Subtraction is the same thing except negative.

Multiplication

To multiply, we treat bits as integers and perform multiplication. But we need to shift the radix point and shift accordingly. For example, 000011.01 times 000110.10 gets 101010010. Since the two multiplicand have two decimal places, we need to put 4 bits for the output of the fractional part: 10101.0010. Then we need to fix the output back to the fixed radix by shifting the bits right by 2. Finally, our actual answer is 010101.00 .

Note that we are losing precision when we performed the shift. This is a fundamental disadvantage of fixed-point numbers.

Comparison

left as an exercise

Floating Point

If we care about the precision when the magnitude is small. but not so much when the magnitude is large, we could use floating point.

Consider the number 7241.0381 again.

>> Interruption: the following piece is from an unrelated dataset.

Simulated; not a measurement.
{"formula": "LiSc2Mg5", "space_group": "I4/mmm", "property": "Bader charges", "method": {"name": "r²SCAN, with Bader's analysis of the density", "program": "our DFT code", "known_error": "In our tests on over 100 crystals, our DFT code's and VASP's mean charges of an element differed by 0.01 e in the median, and by about 0.3 e at most, in perchlorates, where our DFT code's match a calculation with all the electrons."}, "notes": ["Sites are numbered by element in the order of the structure's list, and are given only where an element's atoms differ by 0.05 e or more.", "A Bader charge is not an oxidation state: in a salt it's usually smaller, and in an alloy it also counts how the atoms share the space.", "Our own script averages the atoms' charges, and gives any maximum of the density on a bond between two like atoms of a non-metal or metalloid to those atoms.", "Electrons between the atoms, as in an electride, count as an atom's unless the density has a maximum there."], "caution": "The crystal's structure or ground state is in some doubt; see the notes after the results.", "structure": {"cell": {"a": 4.569, "c": 17.257}, "sites": [["Li", "2a", 0, 0, 0], ["Sc", "4e", 0, 0, 0.2521], ["Mg", "2b", 0, 0, 0.5], ["Mg", "8g", 0, 0.5, 0.1199]], "relaxed_in": "r²SCAN", "starting_structure": "a calculated one from the Alexandria database"}, "values": {"mean_charges_e": {"Li": 0.84, "Sc": 0.81, "Mg": -0.49}, "charges_of_unlike_sites_e": {"Mg1": -1.09, "Mg2": -0.35}, "mean_basin_volumes_Å3": {"Li": 4.1, "Sc": 18.9, "Mg": 27.6}}, "ground_state": {"method": "r²SCAN", "program": "our DFT code", "energy_above_hull_meV_per_atom": 19, "magnetic_order": "none", "kind_of_order_is_decided_in_this_method": false}, "notes_on_the_results": {"notes": ["The remaining notes are on the crystal's structure and ground state.", "The magnetic order is undecided, since the lowest states are too close to rank with confidence."]}, "run_times": {"this_property": ["Our DFT code, r²SCAN single point with Bader charges (8 atoms, 512 k-points): 7 s on 4 vCPUs (AMD EPYC)."]}}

We can represent this as \(72410381\times 10^{-4}\). Thus, the representation follows

\[\text{significant}\times\text{base}^{\text{exponent}}\]

The exponent and significant/mantissa are stored as bits.

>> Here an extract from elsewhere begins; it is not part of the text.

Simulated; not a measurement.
{"formula": "V6GeSb", "space_group": "Pm-3", "property": "orbital make-up of the electronic states", "method": {"name": "r²SCAN, with Löwdin's projections of the states", "program": "our DFT code", "known_error": "In our tests on 61 crystals, our DFT code and VASP agreed within 0.05 eV on a centre and 1 point on a share nine times in ten, but another choice of orbitals often changes a share by 10 to 60% of itself, and typically moves a centre by 0.1 eV, or by 0.3 for an early metal's d and 0.7 for a metal's p."}, "notes": ["Our DFT code projects the states on free atoms' orbitals, made orthogonal by Löwdin's method, and our own script averages over energy, so counts and shares are approximate.", "A shell's centre is the mean energy of the middle 80% of its filled states, over all its element's atoms, and its marks are the means around their 10% and 90% points. Its count includes its share of the bonds, so a formally empty shell has one too.", "Energies are from the Fermi level, and states are counted down to −17 eV. A shell may have gaps between its marks, so its centre is a mean and needn't be a level. Weight in a distant band can pull a mark far out, and the centre too.", "Densities of states are of both spins, and are converged to about 5%, except beside narrow peaks and in dips. Those at the Fermi level are averaged over about 0.1 eV, so beside a steep edge they take in its tail.", "The rest of the states lies in shells that aren't named, such as most elements' outer s, or in no orbital, as between the atoms. Most metals' empty p shells aren't projected on, so their neighbours' counts and shares take in part of that weight.", "These states are calculated without spin–orbit coupling, which would split Sb 5p."], "values": {"filled_shells": {"V 3d": {"electrons_per_atom": 4.1, "centre_eV": -1.38, "lower_mark_eV": -3.8, "upper_mark_eV": -0.2}, "Ge 4s": {"electrons_per_atom": 1.3, "centre_eV": -9.47, "lower_mark_eV": -9.7, "upper_mark_eV": -7.2}, "Ge 4p": {"electrons_per_atom": 3.3, "centre_eV": -3.41, "lower_mark_eV": -5.3, "upper_mark_eV": -1.5}, "Sb 5s": {"electrons_per_atom": 1.4, "centre_eV": -10.94, "lower_mark_eV": -11.4, "upper_mark_eV": -8.1}, "Sb 5p": {"electrons_per_atom": 3.7, "centre_eV": -4.46, "lower_mark_eV": -5.7, "upper_mark_eV": -2.1}}, "states_at_the_fermi_level_per_eV_per_atom": 1.0, "mean_states_per_eV_per_atom_in_ranges_from_the_fermi_level": {"−1.5 to 0 eV": 1.26, "−0.3 to 0 eV": 1.83, "0 to 0.3 eV": 0.46, "0 to 1.5 eV": 0.61}, "shares_at_the_fermi_level_percent": {"V 3d": 91, "Sb 5p": 1, "Ge 4p": 1, "the rest": 7}, "states_at_the_fermi_level_per_eV_per_atom_of_its_element": {"V 3d": 1.22, "Ge 4s": 0.008, "Ge 4p": 0.083, "Sb 5s": 0.007, "Sb 5p": 0.086}}, "structure": {"cell": {"a": 4.826}, "sites": [["V", "6f", 0.2405, 0, 0.5], ["Ge", "1a", 0, 0, 0], ["Sb", "1b", 0.5, 0.5, 0.5]], "relaxed_in": "r²SCAN", "starting_structure": "a calculated one, made by putting other elements into a structure from the Materials Project or the Crystallography Open Database and relaxing it with the learned potential PET-OMat"}, "ground_state": {"method": "r²SCAN", "program": "our DFT code", "energy_above_hull_meV_per_atom": 16, "magnetic_order": "none"}, "notes_on_the_results": {"notes": ["Within 1.5 eV of the Fermi level the density of states, per eV and atom and averaged over about 0.1 eV, is highest (1.88) at −0.15 eV. It stays above half of that from −0.72 to +0.03 eV. Within 1.5 eV of the Fermi level it is lowest (0.30) at +0.30 eV."]}, "run_times": {"this_property": ["Our DFT code, r²SCAN single point with density of states (8 atoms, 8×8×8 k-mesh, 14×14×14 k-mesh for the density of states): 25 s on 4 vCPUs (AMD EPYC)."]}}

Single Precision (32-bit) has 1 sign bit, 8 exponent bits, and the rest are mantissa bits.

Double Precision (64-bit) has 1 sign bit, X exponent bits, and the rest are mantissa bits


Example

50.5625 is 110010.1001 . To represent this in floating point, we need to first find the normalized scientific notion: \(5.05625\times 10^-1\). Note that it is normalized and only has one digit before the decimal place. The binary is now 1.100101001B5 We don’t need to represent the first bit before the decimal. So the reset of the decimals are stored in mantissa. The mantissa now is: 1001010010000000000000.

The exponent is \(2^5\), and 5 is expressed in binary as 101. The exponent bits are signed, but we don’t represent negative in two’s compliment because comparison would be more difficult. The solution is to adding a bias / offset to put the exponent into unsigned range. The bias is a standard.

The bias for single-precision is 127, and 1023 for double precision. This is part of the standard.

So we take 5 (101) and we add 127 (01111111) and we get 10000100 for the exponent bits.

Since the number is positive, the sign bit is 0.

Finally, the whole 32 bit number will look like 0 | 10000100 | 100101001000000000000.


Note that real keyword doesn’t work on FPGAs and cannot be synthesized.

In modern FPGAs, there are floating point blocks that require special instructions to activate. There are libraries available for working with floating point format.